The tribunal found that if the respondent had acted fairly, they would have discovered the claimant had twice breached confidentiality rules but found no basis for allegations of dishonesty or collusion. A fair procedure would have taken a further four weeks, after which there was a 75% chance the respondent would have fairly dismissed the claimant. The claimant had some mitigation based on the circumstances he found himself in.
Claimant's dismissal by reason of redundancy was inevitable. A fair consultation would have taken a further two weeks. Financial loss limited to two weeks net pay plus pension, but notice pay already received resulted in zero financial loss apart from loss of statutory rights.
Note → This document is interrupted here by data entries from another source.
First-principles data

Compound; Symmetry; System; Method; Remark; Result
monoclinic GeSi₂O₆; C2; -; DFT (PBEsol); doubtful; orientationally averaged effective hole mass (harmonic average) 3.362 m₀
tetragonal Hf₂Rh; I4/mcm; +1% (100) biaxial strain; DFT (r2SCAN); -; "c 5.720 Å; ρ 13.09 g cm⁻³; mean nearest-neighbour distance 2.753 Å; d_min(Rh–first shell) 2.753 Å; longest Rh–neighbour distance in the first coordination sphere 2.860 Å; strain component in the direction normal to (100) -1.419 %"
Calculated properties

ZrNiSb [Pnma]
functional: DFT (r2SCAN)
ρλ figure of merit along the worst transport axis: 30.4 ×10⁻¹⁶ Ω m²

Ca2MnPt4Ge3 [P-4m2]
functional: DFT (r2SCAN)
ρλ figure of merit along the worst transport axis: 41.1 ×10⁻¹⁶ Ω m²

When FrNa2S4Sb (space group I-42m) is calculated with DFT-PBEsol, the c13 is 12.79 GPa, the c33 is 24.92 GPa, the c44 is 6.38 GPa, the ν_H is 0.320, the longitudinal wave speed c_L in a polycrystal is 3.030 km/s and the transverse elastic wave velocity in the polycrystal is 1.560 km/s. We ran DFT-HSE06 on neutral copper in an interstitial position (Cu_i) in barium strontium aluminum oxide (BaSrAl4O8) (space group P-31m) (42-atom cell) and found that its computed largest energy gap near the Fermi level is 4.314 eV and its computed energy separation between the highest filled and lowest empty states is 0.000 eV. We ran HISS on barium copper oxide (Ba2CuO3) (space group Immm) and found that its density of electronic states g(E) within roughly 0.4 eV on either side of the Fermi level is 0.085 states/eV per atom. We ran DFT-HSE06 on a (100)-oriented surface of strontium scandium bismuth sulfide (Sr2Sc2Bi2S) (space group I4/mmm) (7.3 Å film) and found that its work function is 3.0 eV. We ran DFT-r2SCAN on the Mg-Co-Ga compound MgCoGa2 (space group P2_1/c) and found that its density of electronic states g(E) within roughly 0.4 eV on either side of the Fermi level is 0.346 states/eV per atom. When a silicon dopant on a nitrogen site (SiN) (site 5 of 8) in indium aluminum nitride (InAl7N8) (space group Pm) (1 in 16) is calculated with DFT-PBEsol, the substitutional energy is 8.1 eV. When a (10-10)-oriented surface of calcium nickel antimonide (Ca6NiSb2) (space group P-62m) (7.1 Å film) is calculated with DFT-PBEsol, the density of electronic states g(E) within roughly 0.2 eV on either side of the Fermi level is 0.573 states/eV per atom. When K substituting for Sr in BaSrZnAl (space group R3m) (1 in 7) is calculated with DFT-PBEsol, the substitutional energy is 0.8 eV. We ran SevenNet-0 (machine-learned potential) on Ge3Ir4SiZr4 (space group Pm) and found that its K_0 is 171 GPa. We ran r²SCAN+D3(BJ) on a (010)-oriented surface of BiISe (space group Pnma) (4.2 Å film) (remark: doubtful: it includes the strain energy of another functional's geometry) and found that its surface formation energy is 0.3 J m-2. We ran DFT (LDA) on Cs2CdAsH (space group P21/m) (remark: doubtful: it includes the strain energy of another functional's geometry) and found that its formation energy is -0.3 eV/atom. When a nitrogen dopant on an oxygen site (NO) (site 8 of 8) in tantalum niobium oxide (Ta3NbO10) (space group Cm) (5% N) is calculated with GW (G₀W₀@r²SCAN), the computed largest energy gap near the Fermi level is 2.433 eV and the computed energy separation between the highest filled and lowest empty states is 2.433 eV.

First-principles data

DFT-PBEsol run on KPH in P1, triclinic, +1.5% [100] uniaxial strain finished: electron band mass = 0.49 m0
r²SCAN+D4 run on C₁₀H₁₀Br₆IN₂P in C2/m, monoclinic finished: theoretical band gap = 0.82 eV
DFT-PBEsol run on Al₂SSe₂ in Cc, monoclinic, cell parameters taken from Ga₂SSe₂ finished: bulk modulus B_0 = 33 GPa
DFT-PBEsol run on AuMgBa₆ in I4/mmm, tetragonal finished: bulk modulus B_0 = 14 GPa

{"formula": "Cd3SbClI2", "sg": "Pm, no. 6", "case": "Se-on-I substitution (2-fold site), 1-in-8 replacement", "xc": "GGA-PBEsol", "remark": "doubtful", "energy of substitution [eV]": 1.17}
{"formula": "InTi3N", "sg": "C2/m, no. 12", "case": "Si-on-In substitution, 1-in-6 replacement", "xc": "r²SCAN+SOC", "remark": "doubtful: it includes the strain energy of another functional's geometry", "energy of substitution [eV]": -0.68}
{"formula": "Cs4SSe", "sg": "R-3m, no. 166", "case": "N-on-S substitution, 1-in-4 replacement", "xc": "MS-B86bl", "remark": "doubtful: it includes the strain energy of another functional's geometry", "energy of substitution [eV]": 5.52}
{"formula": "Sn2Pb4S3Se3", "sg": "P1, no. 1", "case": "In-on-Sn substitution (next to 2 S and 4 Se), 1-in-4 replacement", "xc": "OFR2", "remark": "doubtful: it includes the strain energy of another functional's geometry", "energy of substitution [eV]": 0.06}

compound	space group	case	theory	remark	conduction-band effective mass [m_0]	measured
Ga3P2As	Imm2	-	PBEsol+SOC	-	0.07	-
monoclinic AlGa2GdO6	Cm	-	DFT-PBEsol	-	0.31	-
rhombohedral MoSTe	R3m	at 1 GPa	PBE+D3(BJ)	-	0.55	-
2H-zinc sulfide	-	-	DFT (LDA)	-	0.17	electron mass 0.28 m_e (experimental value quoted from Madelung's 1992 compilation)
trigonal lanthanum scandate	P3m1	-	DFT-PBE	-	1.05	-
orthorhombic Cr2OSI2	Pmm2	-	r²SCAN+rVV10	doubtful	1.45	-
orthorhombic Sr3As4	Fdd2	on the lattice of Sr3P4	DFT (r2SCAN)	-	0.34	-
2H-tungsten diselenide	-	-	GLLB-SC	-	0.46	-
trigonal AlGaYN3	P3m1	on the lattice of InGaAlN3	DFT-PBEsol	-	0.21	-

2/3rds chance that a fair-minded independent appeal panel, taking note that the claimant was a disabled person, would have given the claimant a further 3 months to return to work, bearing in mind his 20 years' service
60% chance the claimant would still have been dismissed even with a fair procedure, taking into account allegations of breach of confidentiality and possible bad-mouthing of management. The tribunal considered this dismissal, if conducted fairly following a proper investigation, would have been within the range of reasonable responses.
There was a 25% chance the Claimant could have been fairly dismissed for misconduct, as the result of a further finding of misconduct during the currency of a live final written warning. A fair process was unlikely to uphold failure to follow reasonable instruction or find gross misconduct, but might have found misconduct based on witness evidence about the manner in which he spoke to Miss Paine.
Even with a fair process, Mr Joo would have been dismissed. Any fair investigation would have concluded Mr Joo committed serious misconduct (ceasing work and threatening employer) about which he was unrepentant. In those circumstances Mr Chung would have reached the same conclusion. There was no real likelihood the situation could have been deescalated. 100% Polkey reduction applied to compensatory award.
25% reduction to losses September-December 2024 reflecting chance the claimant would have resigned before start of term even with interim arrangements in place. 50% reduction to losses from January 2025 reflecting chance she would have resigned after receiving grievance outcome in December 2024.
Contributory fault
Where the claimant's conduct contributed to the dismissal, the tribunal may reduce the compensatory award. This reflects the percentage reduction applied.
Distribution
Recent cases (10 of 106)
The claimant's blameworthy conduct (making inappropriate and sexist comments about a female casualty) contributed significantly to his dismissal. He was not largely to blame (which would be 75%), nor were the parties equally at fault (50%). The tribunal considered 65% just and equitable, applying to both basic and compensatory awards.
Tribunal assessed claimant's contribution to his dismissal as the same as the Polkey reduction - 33% - based on conduct relating to OFSI licences and potential favouring of his sons' company.
The tribunal stated that even if the dismissal had been found unfair (which it was not), the claimant's conduct was culpable and blameworthy: she took cocaine the night before her shift, mixing it with alcohol, in breach of safety policy. She refused the drug test believing she would test positive. The tribunal concluded she caused the dismissal and a 100% deduction to both basic and compensatory awards for contributory conduct would be just and equitable.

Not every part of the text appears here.